### What you need to do:
The full set of lines below has to be written out again exactly.

[Records from a collection]
○ ○ ○ ○

Computed values

| Formula | Space group | System | experiment | Functional | Remark | Result |
|---|---|---|---|---|---|---|
| Co3FeO4(OH)4 | #8 | - | - | r²SCAN | - | cell volume per atom 7.2 A^3/atom |
| Cs2Na2V2F11 | #139 | - | - | the learned potential PET-OMATPES, at its own relaxed structure and not DFT's | - | volume after relaxation with a machine learning potential 18.50 A^3/atom; MLIP formation energy (MLIP-relaxed structures) -3.103 eV per atom; MLIP energy above competing phases (MLIP-relaxed structures) 98 meV atom⁻¹ |
| GaTaO4 (gallium tantalate) | #4 | - | - | HSEsol | - | net magnetization 0.00 Bohr magnetons per atom |
| Co2PtS3 | #115 | - | - | r²SCAN+rVV10 fit to orders, mean field | - | MFA antiferromagnetic transition temperature T_N by energy-mapping analysis 617 K |
| double perovskite Y2NiRuO6 | - | - | - | r²SCAN | - | site magnetic moment (max.) 1.57 μ_B; Js 0.00 T; energy advantage of parallel spin alignment over the best alternative arrangement -43 meV per magnetic atom |
| CsNbCl3 | #194 | - | - | GGA-PBE | - | D_calc 3.46 g/cm3; cohesive energy 3.70 eV per atom |
| CaCo2P2 | #139 | NSP calculation | - | GGA-PBE | - | cell volume per atom 15.0 A^3/atom |
| LiNi2BeSi2 | P-3m1 | - | - | r²SCAN | - | net magnetization 0.00 Bohr magnetons per atom |
| MnRhAs | #189 | - | - | r²SCAN+rVV10 | - | D_calc 8.69 g/cm3; E_hull (compound itself excluded from the hull) -21 meV atom⁻¹; cohesive energy 4.64 eV per atom; DOS(EF) 0.52 per eV per atom |
| KSnAs | #215 | - | KSnAs (P63mc): volume = 31.13 Å³/atom (diffraction) | r²SCAN | - | cell volume per atom 31.7 A^3/atom |
| Ba2NiUO6 | #225 | - | - | r²SCAN | the magnetic order is undecided | site magnetic moment (max.) 1.62 μ_B; Js 0.00 T; energy advantage of parallel spin alignment over the best alternative arrangement 0.0 meV per magnetic atom |
| Cs2IO4(O2) | #65 | - | - | r²SCAN | - | site magnetic moment (max.) 0.47 μ_B; Js 0.10 T; modulus of the electron spin polarization P(EF) 63 %; energy advantage of parallel spin alignment over the best alternative arrangement 10 meV per magnetic atom |
| Ti7Ru9Sn4 | #82 | - | - | r²SCAN | - | K0 209 GPa |
| CuZnO2 | #51 | - | - | r²SCAN linear response, Monte Carlo | - | antiferromagnetic ordering temperature T_N from linear-response exchange parameters 255 K |
| Mn3Pt5Zn2 | #83 | - | - | r²SCAN | - | net magnetization 0.00 Bohr magnetons per atom |
| Sr3LaCrTc3O12 | #1 | - | - | r²SCAN+U | - | cell volume per atom 12.2 A^3/atom |
| SrIn2 | #194 | - | - | r²SCAN | - | D_calc 5.90 g/cm3; E_hull (compound itself excluded from the hull) -101 meV atom⁻¹; cohesive energy 2.82 eV per atom; DOS(EF) 0.11 per eV per atom |
| PaCoGeH2 | #187 | - | - | r²SCAN+rVV10 | - | D_calc 10.57 g/cm3; E_hull (compound itself excluded from the hull) -50 meV atom⁻¹; cohesive energy 4.61 eV per atom; DOS(EF) 0.22 per eV per atom |
| Gd2Ir6Cu6Zn5 | #166 | - | - | r²SCAN | - | G 63 GPa; Young modulus 166 GPa |
| chalcopyrite MgSiAs2 | I-42d | - | - | diffusion Monte Carlo on cohesion (with LDA's fixed nodes) | - | atomisation energy per atom calculated with diffusion QMC 3.41 eV per atom |
| Na2Zn2Ti2O7 | P1 | - | - | r²SCAN+U | - | D_calc 3.97 g/cm3; E_hull (compound itself excluded from the hull) 83 meV atom⁻¹ |
| TmPt | #221 | - | - | GGA-PBE | 4f moments left out | net magnetization 0.00 Bohr magnetons per atom |
| NiMnAc2O6 | #148 | - | - | r²SCAN+U | - | net magnetization 0.50 Bohr magnetons per atom |
| Rb2Bi2(SeO3)3F2 | #8 | - | - | r²SCAN | - | D_calc 5.51 g/cm3; E_hull (compound itself excluded from the hull) -30 meV atom⁻¹; cohesive energy 3.78 eV per atom |
| LiNd2BiO6 | #14 | - | - | r²SCAN | - | relative mass loss Δm/m0 for the first O2 release step 1.3 % |
| Tl3InAs2 | P-1 | - | - | HSE | - | calculated electronic band gap 0.00 eV |
| RbAgPdCl6 | #146 | - | - | HSEsol | - | calculated min. direct gap 1.66 eV; D_calc 3.66 g/cm3; E_hull (compound itself excluded from the hull) 77 meV atom⁻¹ |
| VTcCl6 | P2/m | - | - | r²SCAN+U+rVV10 | - | formation enthalpy -1.18 eV per atom |
| U2Cr2C3 | #12 | - | - | r²SCAN | - | cell volume per atom 12.1 A^3/atom |
| TlBa2TaO6 | I4/m | - | - | r²SCAN | - | cell volume per atom 14.9 A^3/atom |
| Na2Al2O(BO3)2 | #163 | - | - | r²SCAN | - | net magnetization 0.00 Bohr magnetons per atom |
| CsZnCl3 | #62 | - | - | r²SCAN+rVV10 | - | cell volume per atom 28.4 A^3/atom |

○ ○ ○ ○

### Expected output:
Computed values

| Formula | Space group | System | experiment | Functional | Remark | Result |
|---|---|---|---|---|---|---|
| Co3FeO4(OH)4 | #8 | - | - | r²SCAN | - | cell volume per atom 7.2 A^3/atom |
| Cs2Na2V2F11 | #139 | - | - | the learned potential PET-OMATPES, at its own relaxed structure and not DFT's | - | volume after relaxation with a machine learning potential 18.50 A^3/atom; MLIP formation energy (MLIP-relaxed structures) -3.103 eV per atom; MLIP energy above competing phases (MLIP-relaxed structures) 98 meV atom⁻¹ |
| GaTaO4 (gallium tantalate) | #4 | - | - | HSEsol | - | net magnetization 0.00 Bohr magnetons per atom |
| Co2PtS3 | #115 | - | - | r²SCAN+rVV10 fit to orders, mean field | - | MFA antiferromagnetic transition temperature T_N by energy-mapping analysis 617 K |
| double perovskite Y2NiRuO6 | - | - | - | r²SCAN | - | site magnetic moment (max.) 1.57 μ_B; Js 0.00 T; energy advantage of parallel spin alignment over the best alternative arrangement -43 meV per magnetic atom |
| CsNbCl3 | #194 | - | - | GGA-PBE | - | D_calc 3.46 g/cm3; cohesive energy 3.70 eV per atom |
| CaCo2P2 | #139 | NSP calculation | - | GGA-PBE | - | cell volume per atom 15.0 A^3/atom |
| LiNi2BeSi2 | P-3m1 | - | - | r²SCAN | - | net magnetization 0.00 Bohr magnetons per atom |
| MnRhAs | #189 | - | - | r²SCAN+rVV10 | - | D_calc 8.69 g/cm3; E_hull (compound itself excluded from the hull) -21 meV atom⁻¹; cohesive energy 4.64 eV per atom; DOS(EF) 0.52 per eV per atom |
| KSnAs | #215 | - | KSnAs (P63mc): volume = 31.13 Å³/atom (diffraction) | r²SCAN | - | cell volume per atom 31.7 A^3/atom |
| Ba2NiUO6 | #225 | - | - | r²SCAN | the magnetic order is undecided | site magnetic moment (max.) 1.62 μ_B; Js 0.00 T; energy advantage of parallel spin alignment over the best alternative arrangement 0.0 meV per magnetic atom |
| Cs2IO4(O2) | #65 | - | - | r²SCAN | - | site magnetic moment (max.) 0.47 μ_B; Js 0.10 T; modulus of the electron spin polarization P(EF) 63 %; energy advantage of parallel spin alignment over the best alternative arrangement 10 meV per magnetic atom |
| Ti7Ru9Sn4 | #82 | - | - | r²SCAN | - | K0 209 GPa |
| CuZnO2 | #51 | - | - | r²SCAN linear response, Monte Carlo | - | antiferromagnetic ordering temperature T_N from linear-response exchange parameters 255 K |
| Mn3Pt5Zn2 | #83 | - | - | r²SCAN | - | net magnetization 0.00 Bohr magnetons per atom |
| Sr3LaCrTc3O12 | #1 | - | - | r²SCAN+U | - | cell volume per atom 12.2 A^3/atom |
| SrIn2 | #194 | - | - | r²SCAN | - | D_calc 5.90 g/cm3; E_hull (compound itself excluded from the hull) -101 meV atom⁻¹; cohesive energy 2.82 eV per atom; DOS(EF) 0.11 per eV per atom |
| PaCoGeH2 | #187 | - | - | r²SCAN+rVV10 | - | D_calc 10.57 g/cm3; E_hull (compound itself excluded from the hull) -50 meV atom⁻¹; cohesive energy 4.61 eV per atom; DOS(EF) 0.22 per eV per atom |
| Gd2Ir6Cu6Zn5 | #166 | - | - | r²SCAN | - | G 63 GPa; Young modulus 166 GPa |
| chalcopyrite MgSiAs2 | I-42d | - | - | diffusion Monte Carlo on cohesion (with LDA's fixed nodes) | - | atomisation energy per atom calculated with diffusion QMC 3.41 eV per atom |
| Na2Zn2Ti2O7 | P1 | - | - | r²SCAN+U | - | D_calc 3.97 g/cm3; E_hull (compound itself excluded from the hull) 83 meV atom⁻¹ |
| TmPt | #221 | - | - | GGA-PBE | 4f moments left out | net magnetization 0.00 Bohr magnetons per atom |
| NiMnAc2O6 | #148 | - | - | r²SCAN+U | - | net magnetization 0.50 Bohr magnetons per atom |
| Rb2Bi2(SeO3)3F2 | #8 | - | - | r²SCAN | - | D_calc 5.51 g/cm3; E_hull (compound itself excluded from the hull) -30 meV atom⁻¹; cohesive energy 3.78 eV per atom |
| LiNd2BiO6 | #14 | - | - | r²SCAN | - | relative mass loss Δm/m0 for the first O2 release step 1.3 % |
| Tl3InAs2 | P-1 | - | - | HSE | - | calculated electronic band gap 0.00 eV |
| RbAgPdCl6 | #146 | - | - | HSEsol | - | calculated min. direct gap 1.66 eV; D_calc 3.66 g/cm3; E_hull (compound itself excluded from the hull) 77 meV atom⁻¹ |
| VTcCl6 | P2/m | - | - | r²SCAN+U+rVV10 | - | formation enthalpy -1.18 eV per atom |
| U2Cr2C3 | #12 | - | - | r²SCAN | - | cell volume per atom 12.1 A^3/atom |
| TlBa2TaO6 | I4/m | - | - | r²SCAN | - | cell volume per atom 14.9 A^3/atom |
| Na2Al2O(BO3)2 | #163 | - | - | r²SCAN | - | net magnetization 0.00 Bohr magnetons per atom |
| CsZnCl3 | #62 | - | - | r²SCAN+rVV10 | - | cell volume per atom 28.4 A^3/atom |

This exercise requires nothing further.